Policy makers in advanced economies had responded to the last recession by lowering policy rates, and aggressively purchasing of bonds (especially in the US), as part of arrangements to support recovery in domestic demand. On the other hand, idiosyncratic conditions in most emerging and developing economies meant that available policy options had to be relatively less accommodative. In our case, increasingly loose public expenditure management practices, which fed into liquidity in the banking system, and from there threatened domestic consumer prices, especially the exchange rate, was the elephant in the room.
In response, the Central Bank of Nigeria (CBN) continued to tighten policy, including maintaining the policy rate at 12% over the last year-and-a-half, despite inflation remaining “comfortably” within the single digit range. With real returns that much higher in emerging and developing economies than in their advanced country counterparts, portfolio investors beat a path through the bureaucratic and regulatory thicket to invest in Nigerian bonds, treasury bills, and equities. The naira’s exchange rate was the main beneficiary from so much “hot” dollars chasing after naira assets.
All of this changed as soon as the markets interpreted Bernanke’s testimony as indicative of tightening in the US. The yield on 10-year treasuries in the US moved up, and investors packed their overnight briefcases and started to flee places like here.
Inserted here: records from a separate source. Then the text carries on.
DFT results

gaseous TaCl4(O2CH)⁺, doublet, cation of: tetrachloro(formato)tantalum by ωB97X-D3(BJ) => Hirshfeld charge q(Ta) 0.71 e, lowest net atomic charge on Cl from Hirshfeld population analysis 0.03 e, highest Hirshfeld charge on any Cl atom 0.11 e, Hirshfeld charge on the formato ligand 0.02 e, unpaired spin population on tantalum from Hirshfeld analysis 0.00, lowest Hirshfeld spin population among the chlorine atoms 0.00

CsMgSbBr6 [P312] / r2SCAN+D3(BJ) (remark: without LO-TO splitting) / highest Γ-point phonon frequency: 250 1/cm
ordered Mg0.2Zn0.8Se [I-4m2, No. 119] / HSE06 (remark: without LO-TO splitting) / highest Γ-point phonon frequency: 336 1/cm
BaAs3 [C2/m], +1.6% biaxial strain in the (001) plane, other dimensions held / PET-OMAD-S (machine-learned potential) (remark: without LO-TO splitting) / highest Γ-point phonon frequency: 235 1/cm
irarsite (IrAsS) [P2_13, No. 198] / r²SCAN (remark: without LO-TO splitting) / highest Γ-point phonon frequency: 393 1/cm
ordered Zr0.75Ti0.25Se0.5Te1.5 [P2/m, No. 10], -1% (001) biaxial strain / r2SCAN+D3(BJ) (remark: without LO-TO splitting) / highest Γ-point phonon frequency: 249 1/cm
NaHf2N3 [P-3m1, No. 164], +1% (0001) biaxial strain / BLYP (remark: without LO-TO splitting) / highest Γ-point phonon frequency: 606 1/cm
BaHfV2O8 [P-3m1] / r²SCAN (remark: without LO-TO splitting) / highest Γ-point phonon frequency: 989 1/cm
NaNbTe2 [P-6m2, No. 187] / PBEsol (remark: without LO-TO splitting) / highest Γ-point phonon frequency: 266 1/cm
Ga4Al2As3P3 [P3m1, No. 156] / PET-OMAD-S (machine-learned potential) (remark: without LO-TO splitting) / highest Γ-point phonon frequency: 427 1/cm
CaAu2Sn2 [I4/mmm, No. 139] / PET-OMat-S (machine-learned potential) (remark: without LO-TO splitting) / highest Γ-point phonon frequency: 174 1/cm
Y3NO3 [R-3m, No. 166] / r²SCAN (remark: without LO-TO splitting) / highest Γ-point phonon frequency: 655 1/cm
CsCdBi [P4/nmm, No. 129], [100], [001] shear strain component = +1.8% / PBEsol (remark: without LO-TO splitting) / highest Γ-point phonon frequency: 121 1/cm
Na2HgBr2I2 [P1, No. 1] / PET-OMat-S (machine-learned potential) (remark: without LO-TO splitting) / highest Γ-point phonon frequency: 170 1/cm
ordered AlP0.5As0.375Sb0.125 [P3m1, No. 156] / SevenNet-0 (machine-learned potential) (remark: without LO-TO splitting) / highest Γ-point phonon frequency: 412 1/cm
Al2CO [R-3m, No. 166], +2% (11-20) biaxial strain / PBEsol (remark: without LO-TO splitting) / highest Γ-point phonon frequency: 726 1/cm
Y2Se3 [R-3c, No. 167] / r²SCAN (remark: without LO-TO splitting) / highest Γ-point phonon frequency: 202 1/cm
NaAg4Cl5 [I4/mmm, No. 139], under uniaxial strain of -0.75% in the [001] direction / PBEsol (remark: without LO-TO splitting) / highest Γ-point phonon frequency: 201 1/cm
AlGaSb2O8 [P2], +1% biaxial strain in the (001) plane, other dimensions held / PBEsol (remark: without LO-TO splitting) / highest Γ-point phonon frequency: 738 1/cm
SrTa2O6 [P4/mmm] / HSE06 (remark: without LO-TO splitting) / highest Γ-point phonon frequency: 915 1/cm
RbNaMg2P2 [P4mm], on the lattice of KNaMg2P2 / PBEsol (remark: without LO-TO splitting) / highest Γ-point phonon frequency: 351 1/cm
ZrTa3Si4Te4 [I4mm, No. 107], +2.4% (001) biaxial strain / rVV10 (remark: without LO-TO splitting) / highest Γ-point phonon frequency: 360 1/cm
BaLuO6Cl [P312] / WC (remark: without LO-TO splitting) / highest Γ-point phonon frequency: 638 1/cm
cubic CaFeO3, fixed SrFeO3 cell / PBEsol (remark: without LO-TO splitting) / highest Γ-point phonon frequency: 543 1/cm
MgY3O [Pm-3m] / PET-OMAD-S (machine-learned potential) (remark: without LO-TO splitting) / highest Γ-point phonon frequency: 395 1/cm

The CBN had to resort to unconventional monetary policies of its own (destroying banks’ public sector businesses in the process) to cushion the negative consequences of this outflow.
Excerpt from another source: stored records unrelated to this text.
Within DFT-HSE06, O3PdSr [P6_322] is found to have a calculated minimum vertical band gap of 3.693 eV.
Within DFT-PBEsol, GaPtV [P-62m] is found to have a compression modulus of 202 GPa.
HfTaNbC2 [Imm2] was studied in DFT (LDA), where its N(E) within ~0.2 eV of E_F equals 0.302 states/eV per atom.
La2PdPt [Amm2] (at the lattice parameters of La2PdCu) was studied in DFT-PBEsol, where its N(E) within ~0.2 eV of E_F equals 0.722 states/eV per atom, its avg. Fermi velocity v_F equals 5.106 10⁵ m/s, its ħω_p (directional average) equals 4.952 eV and its ρ_0λ averaged over transport directions equals 11.89 10⁻¹⁶ Ω m².
Cd2MgSe3 [P6_3mc] was studied in rSCAN, where its ΔH_f equals -0.98 eV/atom.
AgAsO4Zn [I-4] was studied in DFT-PBEsol, where its lowest Γ-point phonon frequency excluding acoustic modes (imaginary reported as negative) equals 45.00 cm⁻¹, its average electronic part of the relative permittivity equals 3.950, its polarization-averaged long-wavelength refractive index equals 1.987 and its birefringence Δn (n_e − n_o) equals -0.096.
CGe2Si2 [Imm2] was studied in DFT-r2SCAN (remark: without LO-TO splitting), where its maximum zone-center phonon frequency (no LO-TO splitting) equals 608 cm⁻¹.
CsH2Rb [R3m] was studied in optB88-vdW, where its average volume per atom equals 29.1 Å³/atom.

First-principles data

- cubic ScOs2Ga (space group Fm-3m, no. 225): DFT-PBE net moment 0.00 μB per atom
- KPbLuF6 (space group Cmc21): DFT-PBE net moment 0.00 μB per atom
- ReOs6 (space group P63/m): DFT-r2SCAN net moment 0.00 μB per atom
- rhombohedral CaSm4Ni2B6 (space group R-3m, no. 166): DFT-r2SCAN (remark: 4f moments left out) net moment 0.00 μB per atom
- trigonal BaIr2Sb2 (space group P3221, no. 154): DFT-r2SCAN net moment 0.00 μB per atom
- orthorhombic ScVRe (space group Cmcm, no. 63): DFT-r2SCAN net moment 0.00 μB per atom
- orthorhombic AgNiF3 (space group Cmmm, no. 65): r²SCAN+U net moment 0.00 μB per atom
- monoclinic CdFe2F6 (space group C2/c, no. 15): DFT-r2SCAN net moment 0.00 μB per atom
- trigonal LiMnNiSi (space group P-3m1, no. 164): DFT-r2SCAN net moment 0.96 μB per atom
- LiCuFeF6 (space group C2): DFT-r2SCAN net moment 0.00 μB per atom
- hexagonal Zr6CoCd2 (space group P-62m, no. 189): DFT-PBE net moment 0.00 μB per atom
- monoclinic Si2OF6 (space group C2/m, no. 12): r²SCAN+D4 net moment 0.00 μB per atom
- GaSbCl6 (space group Cc): r²SCAN+rVV10 net moment 0.00 μB per atom
- rhombohedral Y2GeTe (space group R-3m, no. 166): DFT-PBE net moment 0.00 μB per atom
- tetragonal Se (space group I41/acd, no. 142): DFT-PBE net moment 0.00 μB per atom
- EuAsO4 (space group I41/a): DFT-r2SCAN (remark: the magnetic order is undecided) net moment 1.00 μB per atom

Fortunately, the US Fed managed the tapering of the quantitative easing programme without putting up the policy rate. In addition, it let the markets know that there is to be no tightening of monetary conditions until clear signs of heating began to show up on the back of the current economic recovery. The spread on US treasuries narrowed. And fixed income securities in emerging and developed economies have become fashionable once more.
Arguably, domestic monetary policymaking has not been helped by any of this. True, the demand pressure on the naira has eased considerably. However, the ease with which the portfolio investors exited after May 22 last year does call for a medium- to long-term response to the vulnerability of the economy to this new risk source. This has not happened over the last 12 months; and only recently has conversation around the appropriate mechanism for this been initiated.
This need for an arrangement to backstop the naira in the event of a sudden spike in domestic demand, as portfolio investors seek to convert their investments on their way out, is especially so, when it would seem that headwinds are building up as we move towards the general elections next year. In the near-term, the CBN’s best shot is to put together a stopgap plan that ensures that whatever the eventual stimuli is to portfolio funds outflow, it can match investors’ request for dollars whenever this is made.
It is not enough in this case, I am told, to point to robust external reserves; recall that these reserves were in place when the previous near-crisis occurred. It would appear, instead, that it is necessary, first for the apex bank to estimate the value at risk from portfolio investors’ activity in the economy. In essence, how much these category of economic actors have sunk into the fixed income securities and equity markets; and consequently how much dollars they would asking for when they need to leave. Currently this is estimated at between US$12bn and US$20bn. This, putatively, is the amount that would flee the economy if there were a shock that investors found disagreeable.
It is unimportant what this shock could possibly be. What matters is that having estimated how much would be needed to accommodate fleeing investors, the apex bank then sets this sum apart. It might be necessary as part of the process of reassuring the markets to add a firm third party guarantee to this, by for instance locking this sum up in an escrow account with any of the big global financial players.
Having set this money aside, governance arrangements are no less important. Our history means that we often conflate “governance” with the need to ensure process transparency. Important though the latter is, the other need here is to define the bureaucracy around this contingency fund in a way that allows flexible access to and use of it. It would be counter-productive to have so many layers of authorisation if the immediate need is to assure portfolio investors of its availability as and when required.
This way, we get to ensure that the next shock to the economy will not be as disruptive of money market operations as the last one was. Still, it is but a near-term palliative. It cannot substitute for the structural reforms that are needed if domestic macroeconomic policies are to benefit more of our people.